Thursday, June 08, 2006
A few points I’ll add:
- Learn to anticipate random, groundless, indignant anger. When it hits you, which it will with dispiriting frequency, you’ll need to maintain a level demeanor while simultaneously talking your accuser down from high dudgeon and trying to figure out just how the hell he reached the conclusion he reached. It’s a delicate balance, since you’ll have to try to take seriously statements that, in your faculty role, would have prompted you either to leave the room or to ask if your interlocutor forgot his tinfoil hat. Don’t capitulate to it, but don’t inadvertently feed it by being too conspicuously dismissive (for example, by asking about the tinfoil hat).
- Try to suss out your supervisor’s intuitions. Although there’s a pleasant fantasy out there of managing ‘by the book,’ the reality is that there is no book, and there never will be. Situations come up that nobody could have foreseen, whether because external circumstances changed, or technology changed, or a weird permutation of a rule arose, or somebody forgot his tinfoil hat. (Pop quiz: you run across a professor in the hallway, and you’re 95% sure you smell alcohol on her breath. What do you do? Be prepared to be blamed, no matter what your answer.) When those situations come up, your supervisor will expect you to make the exact same judgment call s/he would have made. If you don’t know your supervisor’s point of view well enough, you will frequently get this wrong and lose political points. If you find that your supervisor’s intuitions are consistently wrong or objectionable, it’s time for something else or somewhere else.
- Intuitions are not the same as intentions.

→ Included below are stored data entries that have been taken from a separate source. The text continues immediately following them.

Simulation summary

According to optB88-vdW, the (10-10) surface of Ti2CN (P-3m1) (10.4 Å film) has a density of states within about 0.2 eV of the Fermi level of 0.576 states/eV per atom.
According to SevenNet-l3i5 (machine-learned potential), Cd3 Mg1 S1 Se3 (R3m) has a lowest optical phonon at the zone centre (negative if imaginary) of 30.30 cm⁻¹.
According to DFT-LDA, the wurtzite ZnO (11-20) surface (t_film = 9.9 Å) (remark: doubtful: it includes the strain energy of another functional's geometry) has a surface energy of 1.13 J/m².
At the PBE+D3(BJ) level, a 2D sheet of α-Bi2Se3 (3L) shows an ionization potential of 5.50 eV.
At the GGA-PBEsol level, Heusler Co2FeGe shows a computed band gap of 0.00 eV.
According to HSE, a 2D sheet of Hf3 S5 Se1 has an electron affinity of 4.77 eV.
At the GGA-PBEsol level, a neutral La vacancy in La2FeAlO6 (R-3) (40-atom cell, from the pure elements) shows a defect formation energy of 8.54 eV.
At the HSE level, the (110) surface of aluminum antimonide (AlSb) (F-43m) (t_film = 4.4 Å) shows a computed band gap of 2.08 eV. Measurements on bulk AlSb (sphalerite, F-43m) find a band gap of 1.6 eV (298 K).
At the PET-MAD-S 1.6 (machine-learned potential) level, C6 Si5 Sn1 (P3m1) shows an elastic constant C44 of 125.6 GPa.
At the vdW-DF-cx level, a 2D sheet of Nb1 S1 Se1 (R3m) (4L) (remark: doubtful) shows a work function of 5.86 eV.
According to DFT-LDA, geikielite (MgTiO3) (remark: doubtful: it includes the strain energy of another functional's geometry) has an energy of formation of -3.35 eV per atom. When MgTiO3 (R-3) is measured, the formation enthalpy is -1570 kJ/mol (298 K, Kubaschewski's thermochemical tables).
According to MACE-MPA-0 (machine-learned potential), the (100) surface of MoCoSi (Pnma) (12.1 Å film) has a surface energy of 3.20 J/m².
At the PW91 level, a neutral iridium-on-aluminum antisite in intermetallic Al2Ir (P4/mmm) (24-atom simulation cell, Ir-rich chemical potentials) (remark: doubtful: it includes the strain energy of another functional's geometry) shows a defect formation energy of -0.18 eV.
According to WC, the (101) surface of β-Sn (I41/amd) (14.2 Å film) has a density of states within about 0.2 eV of the Fermi level of 0.486 states/eV per atom.
At the GGA-PBEsol level, the (100) surface of potassium gold germanide (K3AuGe4) (Pmmn) (t_film = 16.4 Å) shows an ionization potential of 3.06 eV.
According to GGA-PBEsol, a 2D sheet of indium telluride (InTe) has an electron affinity of 3.84 eV.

Calculated properties

crystal, space group, system, observed, method, remark, result
TiNbRu2, P4/mmm, "(110) surface, 8.7 Å film", -, r²SCAN, -, theoretical band gap 0.0 eV
monoclinic ZrO2, No. 14, "(010) face, 7.8-Å-thick slab", "ZrO2 (monoclinic, P21/c): mean surface energy 1.9 J/m² (surface enthalpy, derived from experimental data)", rigid-ion Morse (force field), -, surface energy 3.8 J/m2
Y2Te2Se, -, "Sb_Te in a sheet, 1/14 substitution", -, HSE03, doubtful, valence band maximum below the vacuum level 5.7 eV
GaLiSeS, No. 8, -, -, GGA-PBEsol, -, bulk modulus B0 40 GPa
With DFT (r2SCAN), we obtain for ThCo11 in I41/amd a V/N of 12.5 Å³/atom. With r2SCAN+rVV10, we obtain for Fe2Mn5Cd2S10 in P1 a V/N of 21.7 Å³/atom. Calculations on RuFeSr2O6 in I4/m with DFT (PBE) yield a V/N of 12.3 Å³/atom. In the lab, Ir2CeGe2 (P4/nmm) shows a volume of 18.14 Å³/atom (diffraction). With DFT (PBE), we obtain for Ir2CeGe2 in P4/nmm a V/N of 18.4 Å³/atom. With DFT (r2SCAN), we obtain for FeGe2 in I4/mcm a V/N of 14.3 Å³/atom. With r2SCAN+rVV10, we obtain for HgCaO2 in R-3m a V/N of 17.0 Å³/atom. Calculations on VNiLa2O6 in R-3 with r2SCAN+U yield a V/N of 11.9 Å³/atom. With DFT (r2SCAN), we obtain for PdFeBaAs2 in I4/mmm a V/N of 22.1 Å³/atom. In the lab, VLiCs2O4 (Cmc21) shows a volume of 19.02 Å³/atom (diffraction). With DFT (r2SCAN), we obtain for VLiCs2O4 in I-4 a V/N of 18.0 Å³/atom. With DFT (r2SCAN), we obtain for ReFe2CoN4 in I-42m a V/N of 11.6 Å³/atom. Calculations on TiInSn in Pbam (no spin) with DFT (r2SCAN) yield a V/N of 22.1 Å³/atom. With DFT (r2SCAN), we obtain for ReAgBa2O6 in R-3 a V/N of 15.0 Å³/atom. Experimentally, CuI (F-43m) has a volume of 29.08 Å³/atom (diffraction). Calculations on γ-copper(I) iodide with r2SCAN+D4 yield a V/N of 26.9 Å³/atom. Calculations on SrCa2BiN in P4/mmm with DFT (r2SCAN) yield a V/N of 25.1 Å³/atom. Calculations on BeV6P in Pm-3 with DFT (PBE) yield a V/N of 12.4 Å³/atom. Calculations on chromium oxide trifluoride in Cm with r2SCAN+U yield a V/N of 16.6 Å³/atom. Calculations on Cd2Rb10O7 in R-3 with DFT (r2SCAN) yield a V/N of 25.8 Å³/atom. Calculations on SrLaTi2O6 in I-42m with DFT (r2SCAN) yield a V/N of 12.0 Å³/atom. In experiments on Gd2S3 (Pnma), the volume is 22.06 Å³/atom (293 K, diffraction). Calculations on gadolinium sesquisulfide in I-42d with r2SCAN+rVV10 yield a V/N of 21.9 Å³/atom. Calculations on V6BeSi in Pm-3 with DFT (PBE) yield a V/N of 12.7 Å³/atom. With HSEsol, we obtain for chalcopyrite CuBS2 a V/N of 13.8 Å³/atom. With r2SCAN+rVV10, we obtain for LuRbOF2 in Pmma (spin-restricted) a V/N of 16.5 Å³/atom. With r2SCAN+rVV10, we obtain for BiRb2Cs in F-43m a V/N of 46.5 Å³/atom. With r2SCAN+U+rVV10, we obtain for TiRbCl3 in Pm-3m a V/N of 26.0 Å³/atom. With DFT (PBE), we obtain for SbBO3 in R3 a V/N of 34.3 Å³/atom. Experiment gives KO (Cmce) a volume of 19.10 Å³/atom (diffraction). With r2SCAN+U, we obtain for potassium peroxide in I4/mmm a V/N of 20.8 Å³/atom. With DFT (r2SCAN), we obtain for Sc2Zr3Ga3 in P63/mcm (no spin) a V/N of 20.4 Å³/atom. With DFT (r2SCAN), we obtain for Fe3Co5B2 in P4/mbm a V/N of 10.0 Å³/atom. With DFT (PBE), we obtain for MnLa4 in P-3m1 a V/N of 33.0 Å³/atom. Calculations on Mg3CaSe4 in Pm with HSEsol yield a V/N of 27.8 Å³/atom. Calculations on Re3WHf2 in P63/mmc with DFT (r2SCAN) yield a V/N of 17.4 Å³/atom. With r2SCAN+U+rVV10, we obtain for MoFeCl6 in R3 a V/N of 22.1 Å³/atom.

crystal; space group; system; method; result
Pr2CuBi4; P-4m2; -; r2SCAN, with independent particles; "imaginary refractive index k of the film at 193 nm 2.01; refractive index n of the film at 193 nm 1.31; thickness giving an optical density (OD) of 3 at a wavelength of 193 nm 55 nm"
Ti5Te4; I4/m; no spin; DFT (r2SCAN); "density 6.38 g/cm3; electronic DOS g(EF) 0.675 per eV per atom"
According to PBE0-D3(BJ)//ωB97X-D3(BJ), the gas-phase dissociative electron attachment e⁻ + Ni(CO)2(PF3) → Ni(CO)2 + PF3⁻ (remark: not checked against measurements) has a thermochemical onset at 0 K of 1.53 eV.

I had one vp whose stated intentions consistently contradicted his actions. After a while, I learned to observe his body language more than his words. Although many considered him a liar, I eventually reached the conclusion that he honestly believed what he said while he was saying it; he just thought that every single case he ever ran across was an exception. Some people just aren’t burdened with self-awareness.

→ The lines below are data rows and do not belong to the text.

crystal, space group, case, theory, remark, calculated Eg [eV], measured
GaTeCl, Pnnm, "sheet, 3 layers", HSE06+D3(BJ)-ATM, -, 3.13, -
AsP4Sb3, No. 1, -, PBE+D3(BJ), -, 0.00, -
(100) zirconium oxide surface, No. 137, 9.0 Å film, r2SCAN, -, 3.48, "bulk ZrO2 (tetragonal, P42/nmc): band gap = 5.8 eV"
(010) AlAs3Ga2 surface, No. 44, 12.1 Å film, PBEsol, -, 0.84, -
(010) ordered Ga0.5Al0.5Sb surface, No. 26, 22.5 Å film, r2SCAN, -, 0.79, -
(110) tin(IV) sulfide surface, No. 122, 5.7 Å film, HSEsol, -, 2.75, bulk SnS2 (P-3m1): band gap = 2.17 eV
(110) aluminum arsenide surface, -, 8.1 Å film, HSE06+D3(BJ), -, 1.87, "bulk AlAs (F-43m): band gap = 2.17 eV (indirect, approximate)"
(11-20) ordered CdS0.2Te0.8 surface, No. 160, 9.2 Å film, SCAN, -, 1.62, -
boron nitride, No. 187, -, r2SCAN, -, 4.86, optical gap = 6.04 eV (deep-UV cryogenic micro-photoluminescence of the exciton)
ordered SnSe0.5Te0.5, No. 166, -, r2SCAN, -, 0.00, -
ordered W0.75Mo0.25Te0.75Se1.25, No. 6, -, HSEsol, -, 0.00, -
(11-20) Mo6W surface, No. 148, 5.9 Å film, PBE, -, 0.00, -
wurtzite ZnTe, P63mc, "(11-20) surface, 8.5 Å film", HSE06@PBE, -, 2.97, "ZnTe (P63mc): optical gap = 3.13 eV (nanostructure, 1.5 nm, (11-20) face, UV-Vis absorption)"
MoSi2-type Ti2Pd, I4/mmm, "(110) surface, 6.6 Å film", PBE, -, 0.00, -
MoS4Sn, No. 12, "isolated sheet, 2 layers", LDA, -, 0.00, -
InSeTeY, No. 160, -, PBEsol, doubtful: the gap is so narrow that the bands may be crossed or inverted, 0.02, -
(110) zinc-blende ZnO surface, -, 8.2 Å film, HSE06@PBE, -, 2.82, "bulk ZnO (zinc blende, F-43m): band gap = 3.27 eV"
YSc2AlN4, I4/mmm, -, SCAN, -, 0.75, -
(0001) hexagonal close-packed germanium surface, -, 12.5 Å film, PW91, -, 0.00, -
Bi2GeTe4, No. 166, "isolated sheet, 2 layers", LDA, -, 0.64, bulk Bi2GeTe4 (R-3m): band gap = 0.18 eV
ilmenite NiTiO3, R-3, "(0001) surface, 13.8 Å film", PBEsol+U, -, 1.21, -
Ga4AlAsP2Sb2, Cm, -, HSE06@PBE, -, 0.99, -
(110) ordered Ge0.5Si0.5O2 surface, No. 20, 15.0 Å film, PBE, -, 4.20, -
(100) HgMg3O6Zn2 surface, No. 5, 14.7 Å film, PBE0+D4, -, 3.42, -
InO3Sc, No. 161, -, mBJ, -, 4.49, -
(11-20) zinc germanium nitride surface, No. 160, 9.7 Å film, vdW-DF2, -, 0.27, "bulk ZnGeN2 (orthorhombic, Pna21): band gap = 3.3 eV"
BeZnO2, P3m1, "(11-20) surface, 7.4 Å film", HSE06, -, 4.13, -
Ge3Pd2Pt4, No. 38, -, AM05, -, 0.00, -
Cd6SSe4Te, No. 8, -, GLLB-SC, -, 1.11, -
(010) Ge3Si2Sn surface, No. 44, "18.2 Å film, hydrogen-capped", HSE06@PBE, -, 1.04, -
(10-10) 4H-silicon carbide surface, No. 186, "5.3 Å film, hydrogen-capped", HSE06@PBE, -, 4.23, "bulk SiC (4H, P63mc): band gap = 3.25 eV (indirect)"
cubic double perovskite barium zinc tungstate, -, -, PBEsol, -, 2.94, -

First-principles data

[DFT-PBEsol] AlInCu2O4 in #164, (10-10) biaxial strain, ε = +3%: unit-cell edge length c = 11.87 Å, density ρ = 5.724 g/cm^3, mean NN distance = 1.922 Å, shortest bond length from Cu to its first coordination sphere = 1.879 Å, longest Cu bond length in the first coordination shell = 1.890 Å
[DFT-PBE] CuInO in #67 (remark: doubtful): unit-cell edge length c = 4.431 Å
[DFT-r2SCAN] Ge13Si in #160, (10-10) biaxial strain, ε = -3%: unit-cell edge length c = 66.47 Å, density ρ = 5.346 g/cm^3, mean NN distance = 2.394 Å, shortest bond length from Si to its first coordination sphere = 2.352 Å, longest Si bond length in the first coordination shell = 2.425 Å, strain perpendicular to the (10-10) plane = 1.455 %
[DFT-r2SCAN] Hf2Rh in I4/mcm, +1% biaxial strain in the (100) plane: unit-cell edge length c = 5.720 Å, density ρ = 13.09 g/cm^3, mean NN distance = 2.753 Å, shortest bond length from Rh to its first coordination sphere = 2.753 Å, longest Rh bond length in the first coordination shell = 2.860 Å, strain perpendicular to the (100) plane = -1.419 %
[DFT-PBE] TlW3O9 in #183, (10-10) biaxial strain, ε = -2.4%: unit-cell edge length c = 3.754 Å, density ρ = 8.341 g/cm^3, mean NN distance = 1.992 Å, shortest bond length from Tl to its first coordination sphere = 3.104 Å, longest Tl bond length in the first coordination shell = 3.142 Å, strain perpendicular to the (10-10) plane = 0.895 %
[DFT-PBEsol] HfTi2NbN4 in P4mm, +0.75% biaxial strain in the (100) plane: unit-cell edge length c = 8.732 Å, density ρ = 8.528 g/cm^3, mean NN distance = 2.115 Å, shortest bond length from Ti to its first coordination sphere = 2.036 Å, longest Ti bond length in the first coordination shell = 2.233 Å, strain perpendicular to the (100) plane = -0.493 %
[PBE+D3(BJ)] Hf2S3Te in P3m1 (remark: doubtful): unit-cell edge length c = 12.15 Å
[DFT-PBEsol] wurtzite gallium(III) antimonide, (10-10) biaxial strain, ε = -2%: unit-cell edge length c = 6.957 Å, density ρ = 5.732 g/cm^3, mean NN distance = 2.617 Å, shortest bond length from Sb to its first coordination sphere = 2.617 Å, longest Sb bond length in the first coordination shell = 2.634 Å, strain perpendicular to the (10-10) plane = 1.288 % [experimental value: unstrained GaSb (sphalerite, F-43m): density = 5.619 g/cm³]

At the DFT-PBEsol level, CuMnNiGeO6 [R3, rhombohedral] (remark: not the ground state; doubtful) shows a mixing energy relative to CuNi2GeO6 and CuMn2GeO6 in the R3 structure of -27.66 meV atom⁻¹.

- Pay attention to the difference between the org chart and actual practice. Sometimes a particular department will be the President’s pet, or a particular chair will be widely regarded as Lord and High Master of (whatever), or a vp’s secretary will make the actual decisions. Too literal a reading of the org chart will result in grave missteps, for which you will be blamed.
- Be prepared for faculty to suddenly treat you differently. I discovered this at my previous school, where I went from faculty to admin. Within weeks, I noticed that some faculty with whom I’d been comfortable were suddenly chilly towards me, and others who wouldn’t have given me the time of day suddenly found me endlessly interesting. People have issues with authority, and you often don’t see those issues coming until they’re there. Just don’t mistake brownnosing or phobias for truth.
- Beware the hollow yes.
- People will disappoint you. You will disappoint yourself. It’s just part of the job.

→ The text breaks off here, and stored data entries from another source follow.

Calculated properties

Compound, Space group, Case, measured, Method, Remark, Result
CuNiAl12, "R-3, no. 148", -, -, DFT (PBEsol), -, average DOS within approximately ±0.4 eV of the Fermi level 0.399 states/eV per atom
PtV2S6, "C2/m, no. 12", P = 6 GPa, -, r2SCAN+D3(BJ), -, longest V–X distance (X = first-shell neighbor) 2.442 angstrom; (V − V_0)/V_0 -9.111 %
TiCo6Pt5, "Cmmm, no. 65", -, -, SevenNet-l3i5 (machine-learned potential), -, volume 13.4 Å³ per atom
C16H16N2S4, "P-1, no. 2", P = 4 GPa, -, HSE06+D3, -, longest S–X distance (X = first-shell neighbor) 1.775 angstrom; (V − V_0)/V_0 -18.42 %
SrVS3, "Pm-3m, no. 221", lattice parameters set to SrSiS3 values, -, MACE-MPA-0 (machine-learned potential), -, Voigt–Reuss–Hill shear modulus 16.02 GPa; Hill-averaged Young's modulus 44.44 GPa; C11 84.76 GPa; C12 56.30 GPa; C44 17.33 GPa; ν_H 0.387
Au2HgSiSe4, "Pmn2_1, no. 31", -, -, r2SCAN meta-GGA, doubtful, directional harmonic mean hole mass ⟨1/m_h*⟩⁻¹ 0.757 m_0
MoNi5Al4, P4/mmm, +1.5% biaxial strain in the (001) plane, -, MS2, -, average DOS within approximately ±0.2 eV of the Fermi level 0.639 states/eV per atom
AsSb, P63mc, -, -, LDA (VWN), doubtful: it includes the strain energy of another functional's geometry, relative energy E_rel (reference: C2/m structure) 189.9 meV atom⁻¹
Ni2In3, "P-3m1, no. 164", -2.4% [0001] uniaxial strain, unstrained Ni2In3 (P-3m1): volume 17.65 Å³/atom (diffraction), CHGNet 0.3.0 (machine-learned potential), -, volume 18.1 Å³ per atom
Cu2In2S3Te, "C2, no. 5", P = 2 GPa, -, MACE-MPA-0+D3(BJ) (machine-learned potential), -, volume 22.4 Å³ per atom
Ti3NiTe6, "R-3, no. 148", -, -, DFT (PBEsol), -, volume 22.7 Å³ per atom
LiBrF6, "R-3m, no. 166", -, -, AM05, -, volume 16.9 Å³ per atom
NaScTi2O6, "R3, no. 146", lattice parameters set to NaScPb2O6 values, -, SevenNet-l3i5+D3(BJ) (machine-learned potential), -, C11 29.66 GPa; C12 104.2 GPa; C13 -28.52 GPa; C33 68.65 GPa; C44 -22.32 GPa
ordered Ge1.5Si1.5C2, "R3m, no. 160", P = 2 GPa, -, rev-vdW-DF2, -, volume 13.0 Å³ per atom
ZrIr2Si, "Cmcm, no. 63", -, -, vdW-DF-cx, doubtful: it includes the strain energy of another functional's geometry, formation energy -0.96 eV per atom
V3As2, "P4/m, no. 83", -, -, DFT (PBEsol), -, average DOS within approximately ±0.4 eV of the Fermi level 0.821 states/eV per atom; near-E_F spin polarization 9.86 %; max. atomic spin moment m_s 0.959 μB
PtNi7, P-6m2, on the lattice of CoNi7, -, HSE06 hybrid DFT, -, theoretical band gap 0.00 eV
Mo2Co2Al, "Immm, no. 71", -, -, EAM (force field), doubtful: the cell is unstable against strain in DFT, bulk modulus B 191 GPa
InGa3P2Sb2, "Cmm2, no. 35", lattice parameters set to InAl3P2Sb2 values, -, HSE06 hybrid DFT, -, theoretical band gap 0.48 eV
C18H10Cl2N2O4, "P2_1/c, no. 14", P = 2 GPa, -, r2SCAN+D3(BJ), -, lattice parameter along the a axis 11.99 angstrom; lattice constant b 3.480 angstrom; calculated density 1.975 g cm⁻³; average nearest-neighbour interatomic distance 1.200 angstrom; (V − V_0)/V_0 -9.322 %
C3H6N2S, P21/c, at 2 GPa, "C3H6N2S (P21/c) at ambient pressure: volume 9.55 Å³/atom (120 K, diffraction)", r2SCAN+D3(BJ), -, volume 8.3 Å³ per atom
CoIr2Ge4, C2/m, -, -, optPBE-vdW, -, average DOS within approximately ±0.2 eV of the Fermi level 0.394 states/eV per atom; near-E_F spin polarization -10.82 %; max. atomic spin moment m_s 0.435 μB
Cr3Pd, "Pm-3n, no. 223", -, -, DFT (PBEsol), -, longitudinal sound speed in the polycrystalline material 6.259 km s⁻¹; polycrystalline transverse sound velocity 2.761 km s⁻¹; θ_D^el 403.8 K
SnPt3S8, "C2/m, no. 12", lattice parameters set to SnPt3Se8 values, -, r2SCAN+D3(BJ), -, average nearest-neighbour interatomic distance 2.445 angstrom; ⟨d⟩ from the S site to its 3 NNs 2.481 angstrom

- Cultivate a life outside the job. It will keep you sane.
- Learn the boundaries of the possible, and forgive yourself for them. There are any number of changes I’d make if I were King of the College, but I’m not. There are any number of projects I’d start if I had infinite resources, but I don’t. I’ve found that many faculty seem to assume that deans are far more powerful than we actually are, which leads to both groundless fear and impossible expectations. Strive to leave it better than you found it; leave the fantasies of superpowers to others.
- Take solace in the big picture. Every college I’ve ever seen has had its share of, um, let’s go with ‘personalities.’ (This is also true of businesses.) The colleges function anyway. This is the beautiful paradox of institutions, which very, very few people appreciate. This is why I could never be an anarchist.
- An old boss of mine once said that you should always try to remain on speaking terms with the person you used to be. I see more truth in that, the longer I’m doing this. In my case, I choose to hang my hat on ethics; whatever mistakes I’ve made (and am currently making, and will make next…), they’re not the result of corruption or self-dealing. Whatever crap I’ve had to wade through in a given day, whatever names I’ve been called, whatever I’ve been accused of by others, I still see a good man in the mirror the next morning. If the day comes when that’s no longer true, it will be time to do something else.